On 10/05/2011 08:02 PM, Jan Kiszka wrote:
>
>  Let's examine a concrete example: a user is debugging a guest, which
>  stops at a breakpoint.  Meanwhile a live migration is going on,
>  involving internal stops.  When the guest does manage to run for a bit,
>  it runs out of disk space, generating a stop, which the management agent
>  resolves by allocating more space and issuing a cont.
>
>  With a counting cont, no matter in what order these events happen,
>  things work out fine.  How do they work out with your proposal?

We can enforce stop for temporal reasons (migration/savevm), something
that overrules user/management initiated stops.

Migration resume shouldn't overrule user stop.

It's really simple. If any agent wants the system stopped, it's stopped. Only when no one wants it stopped, it may run.


BTW, does stop due to migration actually have a window where it accepts
other commands? I thought that phase is synchronous.

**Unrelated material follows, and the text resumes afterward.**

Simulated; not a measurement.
{"formula": "Sr2TaN3", "space_group": "Cmc2_1", "property": "band gap", "method": {"name": "HSE06, without phonons or spin–orbit coupling, but for the values that name the coupling", "program": "dft", "known_error": "In our tests on 150 semiconductors to which it gave 1 to 4 eV, HSE06 missed the measured gap by 0.3 eV on average, and was up to about 1 eV too narrow in ionic ones."}, "notes": ["The change that spin–orbit coupling makes to the gap is from HSE06 made self-consistent with it.", "Coordinates of k are in the reciprocal axes of the conventional cell."], "values": {"band_gap_eV": 3.28, "gap_type": "indirect", "valence_top_at": "zone-boundary point k = (1, 0, 0)", "conduction_bottom_at": "Γ", "least_direct_gap_eV": 3.48, "least_direct_gap_at": "Γ", "band_gap_with_spin_orbit_eV": 3.28, "least_direct_gap_with_spin_orbit_eV": 3.47}, "structure": {"cell": {"a": 11.783, "b": 6.869, "c": 5.579}, "sites": [["Sr", "8b", 0.1612, 0.1703, 0], ["Ta", "4a", 0, 0.345, 0.4732], ["N", "4a", 0, 0.3933, 0.1271], ["N", "8b", 0.1366, 0.198, 0.5318]], "relaxed_in": "r²SCAN", "starting_structure": "a guess, made by putting other elements into another crystal's structure, and relaxing or resizing it with learned potentials"}, "ground_state": {"method": "r²SCAN", "program": "dft", "energy_above_hull_meV_per_atom": 0, "band_gap_eV": 2.66, "band_gap_with_spin_orbit_eV": 2.66, "magnetic_order": "none"}, "run_times": {"this_property": ["HSE06 single point (12 atoms, 48 k-points): 18 s on 16 vCPUs (AMD EPYC).", "HSE06 single point with band energies (12 atoms, 3×3×3 k-mesh, bands at 1 k-point): 11 s on 16 vCPUs (AMD EPYC).", "HSE06+SOC single point with band energies (12 atoms, 3×3×3 k-mesh, bands at 1 k-point): 2.1 min on 16 vCPUs (AMD EPYC).", "Together these used 42 vCPU-minutes."]}}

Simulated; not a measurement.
{"formula": "Ba4CoI2O12", "space_group": "R-3m", "property": "band gap", "method": {"name": "HSE06, without phonons or spin–orbit coupling, but for the values that name the coupling", "program": "dft", "known_error": "In our tests on 44 magnetic insulators of 3d metals, HSE06 missed the measured gap, mostly an edge of absorption, by 0.7 eV on average, and was usually too wide."}, "notes": ["Whether the gap is direct is judged in the zone of the magnetic cell, which is twice as large as the crystal's primitive cell and folds its bands.", "Excitations within a partly filled d shell can absorb light far below this gap.", "That is with the moments along c, and is only an estimate, since a magnet's band edges may be other states in the two methods.", "The remaining notes are on the crystal's structure and ground state.", "r²SCAN can choose the wrong magnetic order, or give one to a crystal that really has none."], "structure": {"cell": {"a": 5.737, "c": 28.272}, "sites": [["Ba", "6c", 0, 0, 0.1336], ["Ba", "6c", 0, 0, 0.2906], ["Co", "3a", 0, 0, 0], ["I", "6c", 0, 0, 0.417], ["O", "18h", 0.1572, 0.8428, 0.6236], ["O", "18h", 0.1578, 0.8422, 0.4521]], "relaxed_in": "r²SCAN", "starting_structure": "a calculated one from the Open Quantum Materials Database"}, "values": {"band_gap_eV": 3.01, "gap_type": "indirect", "least_direct_gap_eV": 3.09, "band_gap_with_spin_orbit_eV": 3.01}, "ground_state": {"method": "r²SCAN", "program": "dft", "energy_above_hull_meV_per_atom": 48, "band_gap_eV": 1.35, "band_gap_with_spin_orbit_eV": 1.36, "magnetic_order": "antiferromagnetic"}, "notes_on_the_results": {"notes": ["Spin–orbit coupling doesn't change the gap in r²SCAN on this structure, and so is taken not to change HSE06's."]}, "run_times": {"this_property": ["HSE06 single point with band energies (38 atoms, 16 k-points, bands at 4 k-points, spin-polarised): 1.7 min on 32 vCPUs (Intel Xeon)."]}}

Then we would just
have to implement proper state saving/restoring.

Save: ++stop_count, restore: --stop_count.


Anyway, there is no point in lock counting for stop reasons that require
external synchronization anyway. gdb vs. management stack vs. human
monitor - nothing is solved by counting the stops, they all can step on
each other's shoes.

Please elaborate.

Even worse, exposing a counting stop via the user
interface requires additional interfaces to recover lost or forgotten
locks. We've discussed this in the past IIRC.


Agree with that.  So there's the second proposal:

vm_stop(unsigned reason)
{
    if (!stop_state) {
        do_vm_stop();
    }
    stop_state |= 1 << reason;
}

vm_resume(unsigned reason)
{
    stop_state &= ~(1 << reason);
    if (!stop_state) {
        do_vm_resume();
    }
}

so now each agent is separated from the other.